While idly traversing the blogs just now in a successful attempt to find an excuse (almost any excuse) to escape from exam marking for a while, I came across a post by Steve Edwards fulminating against the depravity of producers of a UK ‘reality’ TV show called There’s Something About Miriam, where a group of blokes were tricked into trying to crack onto a stunning-looking pre-operative transsexual by the name of Miriam.
I can’t say I share Steve’s reaction. As far as I’m concerned, anyone crass and greedy enough to participate in a ‘reality’ TV show deserves just about whatever they get. As it turned out, though, these blokes ended up doing very nicely indeed. Apparently they immediately consulted a lawyer after discovering that they’d unknowingly been groping a bloke, a gambit that apparently had the intended effect:
Sky One has reportedly agreed to pay a reported £125,000 each compensation to the five men who were tricked into dating her . The British contestants on the show titled had threatened legal action because they were unaware of the star’s past.
I don’t think I’d be too troubled about groping a transsexual for that sort of money.

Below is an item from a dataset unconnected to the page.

0.3391, 0.3131, 0.9165], ["O", 0.4342, 0.1957, 0.6865], ["O", 0.338, 0.1654, 0.9633], ["O", 0.5282, 0.09, 0.7321], ["Ti", 0.0106, 0.73, 0.6637], ["Sr", 0.3411, 0.3977, 0.764], ["O", 0.9984, 0.5169, 0.6315], ["Ti", 0.5086, 0.3457, 0.9411], ["O", 0.8549, 0.8445, 0.9153], ["Ti", 0.9273, 0.1853, 0.7815], ["Ti", 0.7115, 0.1437, 0.7168], ["O", 0.4342, 0.0776, 0.9058], ["O", 0.8511, 0.3438, 0.7246], ["O", 0.9955, 0.9953, 0.9652], ["O", 0.6616, 0.3352, 0.6315], ["Ti", 0.8703, 0.4396, 0.8128], ["O", 0.8298, 0.0653, 0.8116], ["Ti", 0.8237, 0.0074, 0.9404], ["Sr", 0.4785, 0.8026, 0.6712], ["O", 0.9906, 0.4884, 0.9627], ["Ti", 0.3774, 0.9273, 0.8801], ["O", 0.1437, 0.8213, 0.6338], ["Ti", 0.5297, 0.2379, 0.8103], ["Sr", 0.3506, 0.5598, 0.9274], ["O", 0.7166, 0.019, 0.6913], ["Ti", 0.4295, 0.1923, 0.7257], ["Ti", 0.5299, 0.1849, 0.6531], ["O", 0.1354, 0.8368, 0.7971], ["O", 0.6129, 0.7046, 0.7419], ["O", 0.8627, 0.6898, 0.9643], ["O", 0.557, 0.6521, 0.891], ["O", 0.3693, 0.7918, 0.7177], ["O", 0.6972, 0.9695, 0.9104], ["O", 0.0762, 0.0214, 0.8235], ["O", 0.5538, 0.434, 0.7947], ["O", 0.3657, 0.1826, 0.6332], ["Ti", 0.1624, 0.0404, 0.7865], ["O", 0.8144, 0.588, 0.6814], ["O", 0.1605, 0.9886, 0.9234], ["Ti", 0.0576, 0.0071, 0.7135], ["O", 0.0183, 0.1112, 0.6866], ["O", 0.7095, 0.3208, 0.7791], ["O", 0.311, 0.811, 0.912], ["O", 0.5023, 0.0156, 0.6349], ["Ti", 0.6886, 0.4652, 0.7673], ["Ti", 0.3301, 0.9572, 0.938], ["O", 0.8203, 0.6271, 0.7397], ["O", 0.2088, 0.8666, 0.8596], ["O", 0.3063, 0.655, 0.6331], ["O", 0.0751, 0.8781, 0.6912], ["O", 0.4744, 0.995, 0.9639], ["O", 0.2632, 0.5336, 0.6861], ["O", 0.4183, 0.218, 0.8385], ["O", 0.356, 0.1393, 0.7788], ["O", 0.2433, 0.1732, 0.7236], ["O", 0.5756, 0.5965, 0.6878], ["Sr", 0.3111, 0.3289, 0.672], ["O", 0.5056, 0.4914, 0.9631], ["Ti", 0.9902, 0.8454, 0.942], ["Ti", 0.6203, 0.9582, 0.8233], ["Ti", 0.8654, 0.0213, 0.6604], ["O", 0.8395, 0.834, 0.7873], ["O", 0.3386, 0.6787, 0.9651], ["O", 0.9812, 0.9955, 0.6331], ["O", 0.8263, 0.1525, 0.9639], ["Sr", 0.5538, 0.4321, 0.8676], ["Ti", 0.7419, 0.7036, 0.7122], ["O", 0.0936, 0.1742, 0.7764], ["O", 0.8717, 0.5883, 0.7912], ["O", 0.1654, 0.3562, 0.6336]]}, "definitions": "The barrier for holes is the channel's valence edge less the insulator's, and that for electrons is the insulator's conduction edge less the channel's. By our own rule, the glass's valence edge passes over one filled level for every 20 anions, which in oxides usually puts it 0.2 to 0.7 eV under the highest, and with nitrogen can put it further. Its conduction edge passes over up to as many empty levels that are spread over fewer than ten atoms.", "run_times": ["r²SCAN and HSE06 on the channel's crystal (8 atoms): 8 s on 16 vCPUs (Intel Xeon).", "melt, quench and vibrations of the glass with PET-MAD, 6 runs (98 atoms): 1,017 to 2,001 s each on 4 vCPUs (AMD EPYC, Intel Xeon).", "r²SCAN relaxation of the glass in the DFT code, 6 runs (98 atoms): 176 to 836 s each on 16 vCPUs (Intel Xeon).", "levels of the glass in the DFT code, once with HSE06 and twice with dielectric-dependent PBE0, 6 runs (98 atoms): 339 to 502 s each on 16 vCPUs (Intel Xeon).", "melt and quench of the insulator on the channel with PET-MAD, 10 runs (278 atoms): 1,322 to 4,256 s each on 16 vCPUs (AMD EPYC).", "r²SCAN relaxation of the stack in the DFT code, 10 runs (374 atoms): 235 to 494 s each on 16 vCPUs (Intel Xeon)."]}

Apart from this completely prurient interest in the story, my attention was provoked by another blog post that Steve Edwards linked:
The six contestants’ case against Sky and Brighter Pictures, which is a subsidiary of Big Brother producer Endemol, is expected to include the claim that the companies conspired to commit a sexual assault on the grounds the men did not consent to being fondled by a man.
Now, I’m not an expert on sexual assault laws, but it seems to me that the plaintiffs in this case don’t have a legal leg to stand on. Their kissing, cuddling, and fondling of Miriam (a pre-operative transsexual) was entirely consensual on their part (as near as I can tell) and is no more sexual assault against them than if they had picked up Miriam in a bar and taken her home with them.
I’m not an expert on sexual assault laws either, especially UK ones, but I’m pretty sure this blogger’s opinion is wrong. There probably would be a problem in sustaining a criminal charge of sexual assault in Australia, because such offences usually require something resembling penetration. ‘Fondling’ might constitute some lesser common assault, and might contravene sexual harassment laws, but probably wouldn’t be a criminal sexual assault as such. But it might well amount to a civilly actionable trespass, which is no doubt why the Miriam producers decided to pay off the contestants instead of defending the threatened proceedings.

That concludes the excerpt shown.